KAREN BREWSTER: -- but you were also an employee at Kenai Fjords?

BUD RICE: In the summertime I was an employee, and then did some masters work, and then I'd go back and do my graduate studies, and then came out with a report at the end to kind of inform the Park Service about this.

One of the things I also did is, you know, looked at who first traversed Harding Icefield and Exit Glacier.

And who were some of the early explorers, and that's in the masters paper, but one of the early people --

well, the Natives had names for some of the glaciers, and they were known to chase after wildlife and go there.

By the way, when I've -- I've skied across a major portion of the ice field, and sometimes you see bear tracks that traverse, or wolves.

And of course, there are -- are mountain goats on the nunataks around, and sometimes they get out to these nunataks that not far from the mainland area.

So there is wildlife out there.

And there are ice worms on the surface, and we'd find those. This is one of the places to find ice worms.

And certain bird species that go out there and they would -- bird species like rosy finches, and I can't remember some of the others.

Yeah, I'll think of some of those species sometime, but they go out and feed on these worms, and the worms are feeding on algae because you have this wetter snow.

And there is a -- in studying Miriam Webster's, you know, life forms and stuff from tropical to the arctic, some people postulated another life zone beyond the alpine and arctic called the Aeolian life zone, which is the windblown, which is in the atmosphere, which is above everything, but the --

all this windswept debris which has algae and fungus, you know, ends up on places like these glaciers, and you get some birds out there and you get -- now you get some ice worms that are feeding on this stuff that's deposited there, and that's what they survive on, and you get birds that show up there and they feed on them.

So there's actually a little ecosystem up there on the ice field. It's not very complex, but there's life up there on the ice field. It's quite interesting.

KAREN BREWSTER: One of the things we've been asking people to do is to mark on the map, which is why we have the maps. You know, places they've used and been.

And so you were talking about that you traversed the ice field. BUD RICE: Oh.

KAREN BREWSTER: Can you mark -- I mean, we don't have the whole -- map of the whole ice field, but --

BUD RICE: Yeah.
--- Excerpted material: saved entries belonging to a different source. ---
{"formula": "Sb2Te3 on MoS2", "xc": "HSE06 with r2SCAN's spin-orbit shift", "calculated band gap of the bottom layer [eV]": 2.07, "calculated band gap of the top layer [eV]": 0.718}
{"formula": "vertical WS2/PdS2 heterostructure of monolayers", "xc": "HSE06 with r2SCAN's spin-orbit shift", "calculated band gap of the bottom layer [eV]": 2.21, "calculated band gap of the top layer [eV]": 2.04}
{"formula": "vertical W0.75Mo0.25Se2/WSi2N4 heterostructure of monolayers", "xc": "HSE06 with r2SCAN's spin-orbit shift", "calculated band gap of the bottom layer [eV]": 2.73, "calculated band gap of the top layer [eV]": 1.74}
{"formula": "vertical LaOBr/WSeTe heterostructure of monolayers", "xc": "HSE06 with r2SCAN's spin-orbit shift", "calculated band gap of the bottom layer [eV]": 1.49, "calculated band gap of the top layer [eV]": 5.54}
{"formula": "vertical phosphorene/WS2 heterostructure of monolayers", "xc": "HSE06 with r2SCAN's spin-orbit shift", "calculated band gap of the bottom layer [eV]": 2.04, "calculated band gap of the top layer [eV]": 1.55}
{"formula": "HfS3 on InSe", "xc": "HSE06 with r2SCAN's spin-orbit shift", "calculated band gap of the bottom layer [eV]": 2.39, "calculated band gap of the top layer [eV]": 1.94}
{"formula": "ZrNBr on PtTeS", "xc": "HSE06 with r2SCAN's spin-orbit shift", "calculated band gap of the bottom layer [eV]": 1.23, "calculated band gap of the top layer [eV]": 2.58}
{"formula": "MoO3 on BiOBr", "xc": "HSE06 with r2SCAN's spin-orbit shift", "calculated band gap of the bottom layer [eV]": 3.08, "calculated band gap of the top layer [eV]": 3.04}
{"formula": "WTe2 on WSi2N4", "xc": "HSE06 with r2SCAN's spin-orbit shift", "calculated band gap of the bottom layer [eV]": 2.73, "calculated band gap of the top layer [eV]": 1.14}
{"formula": "vertical GeS/BiOI heterostructure of monolayers", "xc": "HSE06 with r2SCAN's spin-orbit shift", "calculated band gap of the bottom layer [eV]": 2.01, "calculated band gap of the top layer [eV]": 2.38}
{"formula": "vertical GaSe/WSTe heterostructure of monolayers", "xc": "HSE06 with r2SCAN's spin-orbit shift", "calculated band gap of the bottom layer [eV]": 1.65, "calculated band gap of the top layer [eV]": 2.98}
{"formula": "vertical PtSeS/ZrS2 heterostructure of monolayers", "xc": "HSE06 with r2SCAN's spin-orbit shift", "calculated band gap of the bottom layer [eV]": 1.98, "calculated band gap of the top layer [eV]": 2.11}
{"formula": "vertical BiTeBr/PtSSe heterostructure of monolayers", "xc": "HSE06 with r2SCAN's spin-orbit shift", "calculated band gap of the bottom layer [eV]": 2.11, "calculated band gap of the top layer [eV]": 1.41}
{"formula": "vertical In2Se3-oct/MoO3 heterostructure of monolayers", "xc": "HSE06 with r2SCAN's spin-orbit shift", "remark": "unreliable, as it has next to no gap", "calculated band gap of the bottom layer [eV]": 3.04, "calculated band gap of the top layer [eV]": 1.50}
{"formula": "vertical W0.75Mo0.25Te2/GaS heterostructure of monolayers", "xc": "HSE06 with r2SCAN's spin-orbit shift", "calculated band gap of the bottom layer [eV]": 3.30, "calculated band gap of the top layer [eV]": 1.22}
{"formula": "vertical PtSeS/PbI2 heterostructure of monolayers", "xc": "HSE06 with r2SCAN's spin-orbit shift", "calculated band gap of the bottom layer [eV]": 2.54, "calculated band gap of the top layer [eV]": 2.11}
{"formula": "GaS on HfNCl", "xc": "HSE06 with r2SCAN's spin-orbit shift", "calculated band gap of the bottom layer [eV]": 3.37, "calculated band gap of the top layer [eV]": 3.30}
{"formula": "InSe on SnS", "xc": "HSE06 with r2SCAN's spin-orbit shift", "calculated band gap of the bottom layer [eV]": 2.13, "calculated band gap of the top layer [eV]": 2.39}
{"formula": "vertical YOBr/PtTe2 heterostructure of monolayers", "xc": "HSE06 with r2SCAN's spin-orbit shift", "calculated band gap of the bottom layer [eV]": 0.646, "calculated band gap of the top layer [eV]": 5.89}
{"formula": "PtS2 on TiNBr", "xc": "HSE06 with r2SCAN's spin-orbit shift", "calculated band gap of the bottom layer [eV]": 1.60, "calculated band gap of the top layer [eV]": 2.62}
{"formula": "vertical Ca(OH)2/HgI2 heterostructure of monolayers", "xc": "HSE06 with r2SCAN's spin-orbit shift", "calculated band gap of the bottom layer [eV]": 2.56, "calculated band gap of the top layer [eV]": 5.13}
{"formula": "vertical HfSe3/SiH heterostructure of monolayers", "xc": "HSE06 with r2SCAN's spin-orbit shift", "calculated band gap of the bottom layer [eV]": 2.91, "calculated band gap of the top layer [eV]": 1.05}
{"formula": "MgCl2 on HfS2", "xc": "HSE06 with r2SCAN's spin-orbit shift", "calculated band gap of the bottom layer [eV]": 2.01, "calculated band gap of the top layer [eV]": 7.44}
{"formula": "vertical PbO/PtSe2 heterostructure of monolayers", "xc": "HSE06 with r2SCAN's spin-orbit shift", "calculated band gap of the bottom layer [eV]": 1.74, "calculated band gap of the top layer [eV]": 3.56}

Well --

KAREN BREWSTER: Where you -- you know, or where you did your research, if you could tell from this map.

BUD RICE: Yeah, I've got it on here, but it was -- we tried to get a center high point, and it was south of these nunataks, it's about out here.

I've got a more detailed location on that. We didn't have GPS in the mid '80s, but we -- we triangulated on these different nunataks, so I bet it's about there in this Section 27 here at this township and range.

What we did do at the end of our coring project is that we wanted to see how much precipitation falls up there.

And how much more would fall there than in Seward where there's a long term monitoring station.

One thing I will say that was quite interesting in our research project -- what was it, '85, or whatever, and they said we couldn't get up to the ice field for a few days because it was raining cats and dogs in Seward.

And they got, like, 3 inches, 3 or 4 inches of rain, you know, in a couple of days.

And so when we finally get up there, there's fresh snows all over the place, it was snowing up there.

KAREN BREWSTER: Right.

BUD RICE: So then we core through this, and we could tell when we got to the old snow underneath this fresh snow. It was a meter of snow and we measured the water content, and it was quite a bit of water content.

And it turns out that the water content and the snow was about three times, three to four times what fell in Seward on the coast.

So you get this adiabatic lifting of air masses, and so, you know, when you lift it up and things cool off and everything drops out,

so you get a lot of rain in Seward and you get a lot more water equivalent in the snow up on Harding Icefield.

That's why those glaciers are forming, it just dumps on that place.

And some of the early estimates were, you know, around 400 inches of snow a year. Could be more.

KAREN BREWSTER: Wow.

BUD RICE: It depends on the year. That's probably an average up there.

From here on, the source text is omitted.